I can’t vote, either. I’m a resident, but I’m not a citizen. I can’t affect any kind of change. I can get upset about it, but I can’t do anything.
You’ve been well indoctrinated in civic responsibility and the power of the vote.
I was an anarchist growing up. For a while, I thought anarchism was a pretty good solution to exit from political gridlock. But then I lived in a crust punk house for a couple of years, and I realized that anarchy doesn’t work, because eventually somebody’s turn to do the dishes comes up, and he’s super high and forgets about it. [Laughs] So, voting, sure.
You’ve mentioned that you suffer from insomnia, and that you have for a long time. What’s your history with the condition? Is there any relationship between it and your patterns of making music?
I’ve always struggled with insomnia. My mom was very ill for a lot of my childhood, and I think my insomnia goes back to this bizarre vigilance/watchman thing that I developed. I needed to be the last person awake in the house – keeping guard, as a six year old. [Laughs]
As I got older, it got progressively worse. It’s better these days, but once a month, I’ll be trapped in this half-awake trance state, fully conscious but unable to really sleep. My mind is dreaming, but my body is frozen. I’ve tried to take inspiration where I can out of it, and make it a positive thing – as if it were a gift instead of this shitty thing that happens every now and then.
The ironic thing is that I usually write my best stuff when I’m extremely tired and on the verge of dreaming or immediately in the morning. The half-conscious state really blasts out a lot of the cross-chatter going on upstairs.

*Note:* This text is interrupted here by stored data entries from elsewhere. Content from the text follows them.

According to ML-r²SCAN+rVV10 with HSE06 band edges, the Rh(110)/monolayer GaSe junction (remark: this method failed a lab check) has an n-SBH of 1.02 eV.
According to ML-r²SCAN+rVV10 with HSE06 band edges, monolayer Bi2Te3 on NiAl(110) (remark: this method failed a lab check) has an n-SBH of -0.73 eV.
At the ML-r²SCAN+rVV10 with HSE06 band edges level, the NbS₂/monolayer HfSe₂ junction (remark: this method failed a lab check) shows an n-SBH of 1.19 eV.
According to ML-r²SCAN+rVV10 with HSE06 band edges, monolayer BiOCl on MoSi2(110) (remark: this method failed a lab check) has an n-SBH of -0.45 eV.
At the ML-r²SCAN+rVV10 with HSE06 band edges level, the NiSi₂(110)/monolayer GeSe junction (remark: this method failed a lab check) shows an n-SBH of 1.09 eV.
At the ML-r²SCAN+rVV10 with HSE06 band edges level, the CoSi₂(111)/monolayer PtSe₂ junction (remark: this method failed a lab check) shows an n-SBH of 0.89 eV.
According to ML-r²SCAN+rVV10 with HSE06 band edges, monolayer GaTe on Nb2CS2 (remark: this method failed a lab check) has an n-SBH of 1.74 eV.
At the ML-r²SCAN+rVV10 with HSE06 band edges level, the TiSe₂/monolayer MoSe₂ junction (remark: this method failed a lab check) shows an n-SBH of 1.54 eV.
According to ML-r²SCAN+rVV10 with HSE06 band edges, the Cu(111)/monolayer BiOCl junction (remark: this method failed a lab check) has an n-SBH of -0.25 eV.
At the ML-r²SCAN+rVV10 with HSE06 band edges level, the graphite/monolayer PdS₂ junction (remark: this method failed a lab check) shows an n-SBH of 0.65 eV.
At the ML-r²SCAN+rVV10 with HSE06 band edges level, monolayer BiOI on Td-WTe2 (remark: this method failed a lab check) shows an n-SBH of -0.10 eV.
According to ML-r²SCAN+rVV10 with HSE06 band edges, the ZrTe₂/monolayer SnS junction (remark: this method failed a lab check) has an n-SBH of 1.76 eV.
At the ML-r²SCAN+rVV10 with HSE06 band edges level, the CuZn(110)/monolayer PtSe₂ junction (remark: this method failed a lab check) shows an n-SBH of 0.89 eV.
At the ML-r²SCAN+rVV10 with HSE06 band edges level, the Ag(111)/monolayer InSe junction (remark: this method failed a lab check) shows an n-SBH of 0.14 eV.
At the ML-r²SCAN+rVV10 with HSE06 band edges level, the Ru(0001)/monolayer BiOCl junction (remark: this method failed a lab check) shows an n-SBH of -0.30 eV.
At the ML-r²SCAN+rVV10 with HSE06 band edges level, the TiC(100)/monolayer GaTe junction (remark: this method failed a lab check) shows an n-SBH of 0.91 eV.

Surrogate-model predictions for known or invented materials.

Q: What does ML-r2SCAN+rVV10 give for a (021)-oriented orthorhombic U8NbMo2Tc surface (space group Pmmm)?
A: The surface formation energy is 2.66 J/m2.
Estimates from a network trained on simulations for real and hypothetical materials (not first-principles results):

monolayer InSe on Sc(0001) was studied in ML-r2SCAN+rVV10, where its unrelaxed work of separation W_sep equals 5.61 J/m².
Q: What does ML-r2SCAN+rVV10 with HSE06 band edges give for orthorhombic YScO3 (110) covered by cubic Al (111) (remark: this method failed a lab check)?
A: The electron barrier is 2.19 eV.

Q: What does ML-r2SCAN+rVV10 give for C8H14S4 (space group P-1) (remark: without LO-TO splitting)?
A: The highest zone-center phonon is 3008 cm⁻¹.

Task: estimate the ML-PBEsol result for the (0001) surface of Re3CoO (space group P-3m1).
Answer: work function 5.99 eV

Q: What does an ML model of a dielectric-dependent hybrid + SOC give for the Sr0.5Pb0.5Hf0.25Ge0.75O3/YAl0.75In0.25O3 heterojunction (substrate: Sr0.5Pb0.5Hf0.25Ge0.75O3(001)) (remark: this method failed a lab check)?
A: The electron barrier from the first layer into the second is 2.49 eV.

Q: What does ML-HSE06 give for Na15Ge8O24F (space group Cm)?
A: The estimated band gap is 4.74 eV.

Q: What does ML-r2SCAN+rVV10 give for a LiAlP2Se6(0001) slab (space group P-31c)?
A: The surface energy is 0.12 J/m².

Q: What does ML-HSE06 give for CaBi3Fe3TiO12 (space group P1)?
A: The estimated band gap is 3.39 eV.

Q: What does ML-RPBE give for a Sr31TiV5FeTe4Mo15(0 0 1) slab (space group P1)?
A: The adsorption energy of OH by RPBE is -1.97 eV.

Q: What does an ML model of a dielectric-dependent hybrid + SOC give for the β-Al0.25In0.25Ga1.5O3/β-Al0.75Ga1.25O3 heterojunction (substrate: β-Al0.25Ga1.75O3(001)) (remark: this method failed a lab check)?
A: The hole barrier from the first layer into the second is 0.07 eV.

Q: What does ML-r²SCAN give for the (111) surface of Rb3CuSi4 (space group Pmmn)?
A: The surface energy is 0.32 J/m².

Q: What does ML-r²SCAN give for the (101) surface of AlTaO4 (space group P2/c) (from the bulk band edges)?
A: The ionization energy is 7.34 eV.

Q: What does ML-HSE06 give for InGa4Sb5 (space group I-4)?
A: The estimated band gap is 0.76 eV.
Output of a DFT surrogate for materials that may not exist:

When CdZn2S3 (Cmc21) is calculated with ML-HSE06+D3, the estimated band gap is 2.97 eV. We ran ML-r2SCAN+rVV10 on the Ag(110)/TaSi2(10-11) interface (remark: this method failed a lab check) and found that its work of separation is 2.30 J/m². When Zr(0001) on WO3(010) (monoclinic tungsten trioxide structure) is calculated with ML-r2SCAN+rVV10 with HSE06 band edges, the electron barrier is -0.03 eV. When melt-quenched amorphous Te0.79W0.21O2.21 is calculated with ML-r2SCAN+rVV10 (remark: a learned potential made the glass), the density is 5.88 g/cm³. We ran ML-HSE06 on melt-quenched amorphous Ge22Se59Si19 (remark: a learned potential made the glass) and found that its estimated gap without tail states is 2.40 eV. When K2Cd(SeO3)2 (R-3m, no. 166) is calculated with ML-r²SCAN (remark: without LO-TO splitting), the highest zone-center phonon frequency is 817 cm⁻¹. We ran ML-r2SCAN+rVV10 with HSE06 band edges on IrSi(010) on an AlGaAs2(100) [zincblende (110)] substrate (remark: this method failed a lab check) and found that its electron barrier is 0.96 eV. We ran ML-r²SCAN on (NH4)2MoS4 (Pnma, no. 62) and found that its mean lattice thermal conductivity with one isotope of each element at 300 K by the Boltzmann equation in r2SCAN is 1.56 W/(m K). We ran ML-r²SCAN on YV2CoSb2Ir3 (P4/nmm, no. 129) and found that its formation energy is -0.53 eV per atom. We ran ML-r2SCAN with HSE06 band edges on a tantalum-on-fluorine antisite defect (TaF) in Cs2TaF7 (C2/c, no. 15) (remark: further charges may be stable) and found that its transition level above valence band (0/-1) is 6.36 eV. When the (001) surface plane of TcRhB4 (Pmmn, no. 59) is calculated with ML-r²SCAN, the surface energy is 2.64 J/m². When monolayer BiOBr on PtTe is calculated with ML-r2SCAN+rVV10 with HSE06 band edges (remark: this method failed a lab check), the electron barrier is -0.04 eV.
Output of a DFT surrogate for materials that may not exist (not calculations):

| compound | space group | case | theory | result |
|---|---|---|---|---|
| SbPS₃ | #12 | - | ML-r2SCAN+rVV10 | shear modulus 13 GPa |
| YBiO₂Se | #36 | (100) face, from the bulk band edges | ML-HSE06 | ionization energy 5.4 eV |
Zr6MnS2 (P-62m); ML-r2SCAN; room-temperature resistivity 98 micro-ohm cm
Pd4Rh2W3 (C2/m); ML-r2SCAN; room-temperature resistivity 38.6 micro-ohm cm
YRh4 (Imm2); ML-PBEsol with spin–orbit coupling; room-temperature resistivity 45.5 micro-ohm cm
Mg3Ti2Zn6Cu6 (I4/mmm); ML-r2SCAN; room-temperature resistivity 25.4 micro-ohm cm
CaCuZn4Al4Ge4 (P3m1); ML-r2SCAN; room-temperature resistivity 16.5 micro-ohm cm
FeAuSb (P4/nmm); ML-PBEsol; room-temperature resistivity 31.5 micro-ohm cm
CaRhPd (P2_13); ML-r2SCAN; room-temperature resistivity 30.8 micro-ohm cm
TiV14Cr (Cmmm); ML-PBEsol with spin–orbit coupling; room-temperature resistivity 48 micro-ohm cm
In8Sn3Te5AsS3 (P-3m1); ML-r2SCAN; room-temperature resistivity 104 micro-ohm cm
Sc2PdCu2 (I4/mmm); ML-r2SCAN; room-temperature resistivity 13.9 micro-ohm cm
Ta4V2Si5 (Ibam); ML-r2SCAN; room-temperature resistivity 84 micro-ohm cm
ordered HgAs1.5P0.5 (Cm); ML-PBEsol; room-temperature resistivity 54 micro-ohm cm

A little over eight hours after Boeckner sent me a round of answers, I got another e-mail from him. It came in at 3:43 a.m with the subject line “One more thing…” The message had an attachment: A screen shot of Lake Cowichan, British Columbia, where Boeckner was raised. The text below is what accompanied the image.
My writing process has always been and will always be informed by this. It’s where I grew up and learned that playing music was something I wanted to. It was something that I had to do. It was an exit strategy.
I grew up surrounded by nature – primeval forest. As a teenager, it was a claustrophobic and stifling environment that, paradoxically, had the illusion of absolute freedoms and openness. It was a kind of limitless expanse, but like a “Twilight Zone” episode. You felt you could walk into the forest and it would never ever end. The next town over wasn’t much better. It was cloudy all the time, so you felt slightly deadened which let you feel it less acutely.
Hippies loved my town in the summer – for camping. Because it was “untouched.” But they didn’t have to live there. They didn’t have to deal with the low grade, constant Lovecraftian feeling of cosmic horror and insignificance that comes with standing at the edge of encroaching, idiot nature that has to be constantly kept at bay. It’s the small, rural town thing. It doesn’t matter if it’s Pacific Northwest old growth or an endless sea of grain in the Midwest. It’s the same.
The exit was playing strange noisy music in moldy basements for no one, to no one. That was a good way to travel out – outside the physical space you inhabited, and outside your day to day.
And that’s why when I write, I need to play the same figure over and over: To transport and get free. I think it’s a good thing to learn.
When I go back now, I see my hometown as an idyllic place; the place my parents decided would be good to raise kids. But I still connect to the feeling that I had when I was 15 and realized I wanted to play guitar, sing, and get the fuck out.